■ TO DO
A – Answer these from the post on GPU and CPU precision:
(i) Which graphics card does the writer have?
(ii) What order of IIR Filter is mentioned?
(iii) Below what value has the difference between the CPU and GPU outputs been brought down?
B – List the measures the writer took to correct or reduce the error, one from each of the four numbered points in the post on GPU and CPU precision.

■ SUPPLIED PASSAGE
NVMEX + Single Precision FLOPS on GPU + CPU wrapper


I am facing a problem since long. I have tried everything that I could think of but nothing has worked :(

Background: I have a GeForce 9800GTX+ (CUDA compatibility 1.1 and does not support double precision). I am working on a feature recognition algorithm which involves lot of data dependency and many rounds convolutions (4th order IIR Filter). I am using nvmex conversions since half of the project is in matlab and the other half in C.

Problem: Everything seems to be working fine as far as the mex/nvmex goes. Since matlab is essentially double precision, both the CPU and the GPU versions (.cpp and .cu files) of the code take in double converted into single in matlab.

But the final outputs of the CPU and GPU versions (of the parts of the project being compared) do not match!! Earlier the difference was large…but after a lot of efforts I have brought down the difference to be less than 0.0001 i.e. starting only at the 5th place after decimal. But the application is so sensitive that even such a small discrepancy is ruining the project/application output…its not even close to the CPU version!!

I did the following in the process of correcting or reducing this error to the 5th place after decimal:

  1. Tried “scaling” the inputs inside .cpp/.cu versions. It did not help.

  2. Used __fmul_rn and __fadd_rn for all multiplications and additions respectively to avoid FMAD. This improved accuracy to some extent.

  3. Converted the .cpp and .cu outputs to fixed point and then back to double in matlab. There is a difference in the output but the project output is still far from what the CPU version gives.

  4. I realized the biggest error creeps in where-ever there is a floatfloat on a GPU, even if the result lies within the float range. There is a difference in the results of even simple floatfloat between calculations by hand, CPU and GPU (even by hand and CPU do not match!!). So I casted every addition and multiplication to float…though did not observe a lot of visible improvement in the accuracy.

■ THE DATA
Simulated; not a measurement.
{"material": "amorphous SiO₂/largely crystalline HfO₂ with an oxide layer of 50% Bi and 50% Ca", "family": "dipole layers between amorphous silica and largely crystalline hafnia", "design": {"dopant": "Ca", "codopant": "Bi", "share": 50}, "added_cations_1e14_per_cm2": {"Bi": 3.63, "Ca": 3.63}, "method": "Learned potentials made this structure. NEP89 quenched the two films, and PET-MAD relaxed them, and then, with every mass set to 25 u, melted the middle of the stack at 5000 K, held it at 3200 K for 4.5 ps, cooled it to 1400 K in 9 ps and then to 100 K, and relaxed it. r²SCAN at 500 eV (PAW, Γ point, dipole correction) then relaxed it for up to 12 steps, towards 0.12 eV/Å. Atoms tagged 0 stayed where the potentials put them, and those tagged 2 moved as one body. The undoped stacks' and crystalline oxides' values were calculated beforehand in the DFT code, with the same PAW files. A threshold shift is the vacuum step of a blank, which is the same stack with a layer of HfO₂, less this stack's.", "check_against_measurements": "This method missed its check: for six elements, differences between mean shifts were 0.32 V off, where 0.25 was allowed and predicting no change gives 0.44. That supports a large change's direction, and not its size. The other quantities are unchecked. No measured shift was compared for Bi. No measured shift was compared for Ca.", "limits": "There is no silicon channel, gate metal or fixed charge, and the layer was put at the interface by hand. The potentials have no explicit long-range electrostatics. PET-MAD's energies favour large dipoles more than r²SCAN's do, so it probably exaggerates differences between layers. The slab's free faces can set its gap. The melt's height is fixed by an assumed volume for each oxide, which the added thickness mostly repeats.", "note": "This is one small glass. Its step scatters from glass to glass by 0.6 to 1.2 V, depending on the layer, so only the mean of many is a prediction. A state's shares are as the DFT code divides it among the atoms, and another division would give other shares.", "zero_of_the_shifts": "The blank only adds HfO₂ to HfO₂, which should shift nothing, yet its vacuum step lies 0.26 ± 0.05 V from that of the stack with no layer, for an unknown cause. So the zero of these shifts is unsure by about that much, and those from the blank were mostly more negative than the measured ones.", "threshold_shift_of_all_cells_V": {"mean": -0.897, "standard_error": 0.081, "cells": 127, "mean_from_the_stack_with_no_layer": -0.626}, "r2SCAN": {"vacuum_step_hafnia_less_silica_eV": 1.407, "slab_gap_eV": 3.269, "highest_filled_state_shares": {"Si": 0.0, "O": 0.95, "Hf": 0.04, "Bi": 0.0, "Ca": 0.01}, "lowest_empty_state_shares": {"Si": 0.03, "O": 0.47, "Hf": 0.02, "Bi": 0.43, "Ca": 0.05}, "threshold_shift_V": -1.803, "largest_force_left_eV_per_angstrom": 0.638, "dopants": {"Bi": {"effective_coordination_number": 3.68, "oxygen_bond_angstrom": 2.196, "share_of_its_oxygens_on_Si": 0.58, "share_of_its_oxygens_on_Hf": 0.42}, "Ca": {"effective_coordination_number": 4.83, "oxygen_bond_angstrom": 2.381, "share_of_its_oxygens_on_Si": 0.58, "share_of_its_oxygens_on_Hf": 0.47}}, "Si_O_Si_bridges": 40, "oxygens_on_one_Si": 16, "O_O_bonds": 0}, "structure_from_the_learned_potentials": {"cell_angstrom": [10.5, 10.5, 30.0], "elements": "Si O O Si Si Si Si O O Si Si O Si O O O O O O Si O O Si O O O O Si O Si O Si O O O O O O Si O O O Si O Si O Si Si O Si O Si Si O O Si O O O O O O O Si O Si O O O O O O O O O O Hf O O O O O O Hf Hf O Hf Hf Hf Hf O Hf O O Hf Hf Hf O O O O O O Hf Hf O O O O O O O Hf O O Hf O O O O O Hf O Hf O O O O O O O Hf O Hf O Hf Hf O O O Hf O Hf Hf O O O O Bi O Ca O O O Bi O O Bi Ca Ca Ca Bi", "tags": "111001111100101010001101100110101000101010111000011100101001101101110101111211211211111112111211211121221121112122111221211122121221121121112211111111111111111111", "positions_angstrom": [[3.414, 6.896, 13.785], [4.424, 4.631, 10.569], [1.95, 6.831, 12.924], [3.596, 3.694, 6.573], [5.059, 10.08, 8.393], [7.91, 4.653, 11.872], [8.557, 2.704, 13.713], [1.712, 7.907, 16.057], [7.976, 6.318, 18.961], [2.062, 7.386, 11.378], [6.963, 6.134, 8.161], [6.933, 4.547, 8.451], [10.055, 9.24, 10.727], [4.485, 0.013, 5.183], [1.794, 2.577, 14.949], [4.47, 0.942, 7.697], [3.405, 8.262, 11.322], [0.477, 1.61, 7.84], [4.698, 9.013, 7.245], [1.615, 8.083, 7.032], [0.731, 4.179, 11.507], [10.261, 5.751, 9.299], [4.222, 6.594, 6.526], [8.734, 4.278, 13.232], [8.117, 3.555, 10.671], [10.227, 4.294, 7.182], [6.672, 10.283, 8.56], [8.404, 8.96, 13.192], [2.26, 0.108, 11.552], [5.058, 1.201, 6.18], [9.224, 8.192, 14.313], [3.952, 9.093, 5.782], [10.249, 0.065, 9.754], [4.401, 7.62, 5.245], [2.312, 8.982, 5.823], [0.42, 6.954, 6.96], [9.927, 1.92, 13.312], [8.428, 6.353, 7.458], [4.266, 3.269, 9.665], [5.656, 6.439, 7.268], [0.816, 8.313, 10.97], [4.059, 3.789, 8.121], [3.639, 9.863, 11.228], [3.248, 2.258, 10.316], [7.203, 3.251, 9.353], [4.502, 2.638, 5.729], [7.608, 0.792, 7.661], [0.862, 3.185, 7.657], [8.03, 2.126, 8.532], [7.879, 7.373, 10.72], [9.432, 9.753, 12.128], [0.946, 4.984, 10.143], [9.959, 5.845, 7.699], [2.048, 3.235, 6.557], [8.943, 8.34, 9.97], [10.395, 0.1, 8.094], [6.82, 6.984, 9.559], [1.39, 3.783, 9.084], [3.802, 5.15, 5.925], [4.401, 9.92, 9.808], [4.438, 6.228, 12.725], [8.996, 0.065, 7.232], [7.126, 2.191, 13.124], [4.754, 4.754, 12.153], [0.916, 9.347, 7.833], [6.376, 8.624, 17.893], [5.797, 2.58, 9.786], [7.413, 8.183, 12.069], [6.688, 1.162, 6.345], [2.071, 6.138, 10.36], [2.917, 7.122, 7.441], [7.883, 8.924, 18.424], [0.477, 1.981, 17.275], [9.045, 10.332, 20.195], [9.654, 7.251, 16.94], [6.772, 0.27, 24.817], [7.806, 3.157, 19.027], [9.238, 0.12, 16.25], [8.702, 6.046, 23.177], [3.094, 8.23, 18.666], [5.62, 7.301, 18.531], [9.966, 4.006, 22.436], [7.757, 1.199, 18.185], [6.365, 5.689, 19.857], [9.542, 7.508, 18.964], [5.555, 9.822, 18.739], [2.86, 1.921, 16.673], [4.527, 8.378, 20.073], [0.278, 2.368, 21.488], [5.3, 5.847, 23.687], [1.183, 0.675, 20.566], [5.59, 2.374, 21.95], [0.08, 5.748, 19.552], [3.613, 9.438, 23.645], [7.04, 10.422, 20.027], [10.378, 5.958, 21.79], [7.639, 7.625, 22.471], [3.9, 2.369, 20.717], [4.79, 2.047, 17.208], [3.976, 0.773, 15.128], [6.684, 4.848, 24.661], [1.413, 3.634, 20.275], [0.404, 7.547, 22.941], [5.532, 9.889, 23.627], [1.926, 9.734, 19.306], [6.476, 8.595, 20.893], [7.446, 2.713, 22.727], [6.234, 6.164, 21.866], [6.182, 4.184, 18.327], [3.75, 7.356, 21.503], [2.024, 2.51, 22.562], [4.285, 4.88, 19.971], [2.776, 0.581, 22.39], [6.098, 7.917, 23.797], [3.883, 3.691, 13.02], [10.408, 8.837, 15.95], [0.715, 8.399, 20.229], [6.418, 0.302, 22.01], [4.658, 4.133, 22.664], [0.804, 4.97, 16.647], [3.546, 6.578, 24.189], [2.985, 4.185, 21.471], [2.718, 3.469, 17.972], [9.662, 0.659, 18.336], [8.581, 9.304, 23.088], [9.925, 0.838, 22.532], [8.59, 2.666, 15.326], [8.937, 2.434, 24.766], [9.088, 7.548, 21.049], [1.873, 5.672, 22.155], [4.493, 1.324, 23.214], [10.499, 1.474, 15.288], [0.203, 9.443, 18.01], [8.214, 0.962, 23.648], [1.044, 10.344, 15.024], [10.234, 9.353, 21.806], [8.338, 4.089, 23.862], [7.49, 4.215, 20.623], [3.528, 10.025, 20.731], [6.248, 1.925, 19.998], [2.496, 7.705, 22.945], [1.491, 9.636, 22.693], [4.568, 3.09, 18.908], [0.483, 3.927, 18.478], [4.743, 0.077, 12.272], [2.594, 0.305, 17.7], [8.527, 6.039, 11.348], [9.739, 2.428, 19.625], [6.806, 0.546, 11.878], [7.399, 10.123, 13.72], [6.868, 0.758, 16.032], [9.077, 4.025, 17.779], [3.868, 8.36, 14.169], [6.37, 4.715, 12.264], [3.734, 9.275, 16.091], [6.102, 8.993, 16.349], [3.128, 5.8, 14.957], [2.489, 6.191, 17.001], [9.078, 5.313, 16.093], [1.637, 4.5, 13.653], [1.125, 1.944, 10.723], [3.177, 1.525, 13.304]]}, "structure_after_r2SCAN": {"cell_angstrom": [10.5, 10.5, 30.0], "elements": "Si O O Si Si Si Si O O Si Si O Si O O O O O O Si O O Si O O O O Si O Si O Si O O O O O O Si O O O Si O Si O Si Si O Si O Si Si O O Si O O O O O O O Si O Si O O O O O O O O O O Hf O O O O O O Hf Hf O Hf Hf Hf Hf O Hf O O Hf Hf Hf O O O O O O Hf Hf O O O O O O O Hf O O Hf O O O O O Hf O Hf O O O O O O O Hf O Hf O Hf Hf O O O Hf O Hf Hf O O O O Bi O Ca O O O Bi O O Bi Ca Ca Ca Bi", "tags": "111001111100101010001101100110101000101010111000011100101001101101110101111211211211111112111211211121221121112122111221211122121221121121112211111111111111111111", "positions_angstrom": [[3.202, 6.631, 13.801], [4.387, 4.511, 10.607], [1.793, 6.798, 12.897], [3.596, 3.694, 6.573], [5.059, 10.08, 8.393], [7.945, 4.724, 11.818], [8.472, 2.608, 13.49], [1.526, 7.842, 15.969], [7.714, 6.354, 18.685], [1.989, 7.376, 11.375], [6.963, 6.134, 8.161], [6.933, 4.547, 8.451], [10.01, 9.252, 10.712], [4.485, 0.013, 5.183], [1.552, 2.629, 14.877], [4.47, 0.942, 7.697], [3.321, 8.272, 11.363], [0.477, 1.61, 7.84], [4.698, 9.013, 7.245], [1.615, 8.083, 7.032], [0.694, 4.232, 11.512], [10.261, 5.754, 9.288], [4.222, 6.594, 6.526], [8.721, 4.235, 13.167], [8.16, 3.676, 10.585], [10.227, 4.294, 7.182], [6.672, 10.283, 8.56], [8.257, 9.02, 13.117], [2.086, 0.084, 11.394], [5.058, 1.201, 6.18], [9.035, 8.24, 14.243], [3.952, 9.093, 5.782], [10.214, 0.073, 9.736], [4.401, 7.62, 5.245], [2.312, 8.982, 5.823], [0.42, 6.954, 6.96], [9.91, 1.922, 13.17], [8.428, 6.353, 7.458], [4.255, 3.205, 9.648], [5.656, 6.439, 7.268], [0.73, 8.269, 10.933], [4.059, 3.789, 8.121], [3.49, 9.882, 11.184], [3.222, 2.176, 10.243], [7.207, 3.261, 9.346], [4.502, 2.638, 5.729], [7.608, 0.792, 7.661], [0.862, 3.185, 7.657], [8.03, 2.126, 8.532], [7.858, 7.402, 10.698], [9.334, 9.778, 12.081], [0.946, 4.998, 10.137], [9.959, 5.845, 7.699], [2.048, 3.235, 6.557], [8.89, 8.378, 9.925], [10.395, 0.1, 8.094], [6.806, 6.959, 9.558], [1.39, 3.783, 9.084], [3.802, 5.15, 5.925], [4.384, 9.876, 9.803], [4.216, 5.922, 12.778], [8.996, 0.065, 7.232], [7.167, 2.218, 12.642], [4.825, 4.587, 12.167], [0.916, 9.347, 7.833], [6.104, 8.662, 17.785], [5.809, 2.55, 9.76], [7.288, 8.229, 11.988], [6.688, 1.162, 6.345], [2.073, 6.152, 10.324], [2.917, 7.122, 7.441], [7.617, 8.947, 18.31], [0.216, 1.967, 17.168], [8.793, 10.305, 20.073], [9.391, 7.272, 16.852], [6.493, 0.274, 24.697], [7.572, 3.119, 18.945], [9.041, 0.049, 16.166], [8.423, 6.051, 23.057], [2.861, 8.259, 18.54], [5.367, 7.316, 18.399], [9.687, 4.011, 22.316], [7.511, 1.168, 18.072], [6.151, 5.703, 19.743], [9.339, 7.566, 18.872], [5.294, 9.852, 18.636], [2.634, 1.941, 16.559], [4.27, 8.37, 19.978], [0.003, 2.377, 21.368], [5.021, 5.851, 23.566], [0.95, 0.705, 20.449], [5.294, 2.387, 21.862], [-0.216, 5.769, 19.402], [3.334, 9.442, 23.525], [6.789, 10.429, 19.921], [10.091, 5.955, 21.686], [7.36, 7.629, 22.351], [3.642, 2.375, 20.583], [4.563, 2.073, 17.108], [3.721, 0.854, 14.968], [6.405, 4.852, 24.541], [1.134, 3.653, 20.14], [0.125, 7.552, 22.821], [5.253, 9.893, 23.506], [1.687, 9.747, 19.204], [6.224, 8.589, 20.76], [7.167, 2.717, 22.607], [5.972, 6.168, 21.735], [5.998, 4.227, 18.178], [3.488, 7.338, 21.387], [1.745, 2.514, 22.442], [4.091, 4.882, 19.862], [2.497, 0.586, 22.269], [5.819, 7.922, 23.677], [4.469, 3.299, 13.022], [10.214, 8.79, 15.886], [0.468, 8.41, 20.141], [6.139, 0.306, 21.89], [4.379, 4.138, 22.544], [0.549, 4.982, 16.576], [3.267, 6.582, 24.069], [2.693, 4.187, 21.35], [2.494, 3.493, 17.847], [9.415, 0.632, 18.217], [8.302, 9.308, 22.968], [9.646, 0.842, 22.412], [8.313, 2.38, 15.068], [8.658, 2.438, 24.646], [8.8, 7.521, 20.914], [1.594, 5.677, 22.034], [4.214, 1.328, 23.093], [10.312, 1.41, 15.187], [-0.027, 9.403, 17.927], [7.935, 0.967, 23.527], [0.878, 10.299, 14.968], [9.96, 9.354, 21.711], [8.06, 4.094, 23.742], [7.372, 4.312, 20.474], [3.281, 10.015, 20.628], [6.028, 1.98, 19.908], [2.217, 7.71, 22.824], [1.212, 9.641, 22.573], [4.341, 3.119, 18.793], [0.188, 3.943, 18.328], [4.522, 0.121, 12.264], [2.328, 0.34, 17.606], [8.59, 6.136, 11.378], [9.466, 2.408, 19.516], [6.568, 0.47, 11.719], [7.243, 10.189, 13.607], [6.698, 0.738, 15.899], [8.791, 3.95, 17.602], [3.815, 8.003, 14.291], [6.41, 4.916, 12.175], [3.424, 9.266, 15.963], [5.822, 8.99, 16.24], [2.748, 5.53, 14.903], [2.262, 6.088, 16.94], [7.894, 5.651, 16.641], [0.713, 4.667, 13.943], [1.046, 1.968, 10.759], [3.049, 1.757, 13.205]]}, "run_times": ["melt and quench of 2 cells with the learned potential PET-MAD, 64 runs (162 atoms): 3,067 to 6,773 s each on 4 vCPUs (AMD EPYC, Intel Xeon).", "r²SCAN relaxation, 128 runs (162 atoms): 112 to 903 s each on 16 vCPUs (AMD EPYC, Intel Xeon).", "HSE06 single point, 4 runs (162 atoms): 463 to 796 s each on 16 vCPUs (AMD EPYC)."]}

■ RESPONSES TO THE EXERCISE
A –
(i) A GeForce 9800GTX+
(ii) 4th order
(iii) 0.0001

B –
- Tried "scaling" the inputs inside the .cpp/.cu versions
- Used __fmul_rn and __fadd_rn for all multiplications and additions respectively
- Converted the .cpp and .cu outputs to fixed point and then back to double in matlab
- Casted every addition and multiplication to float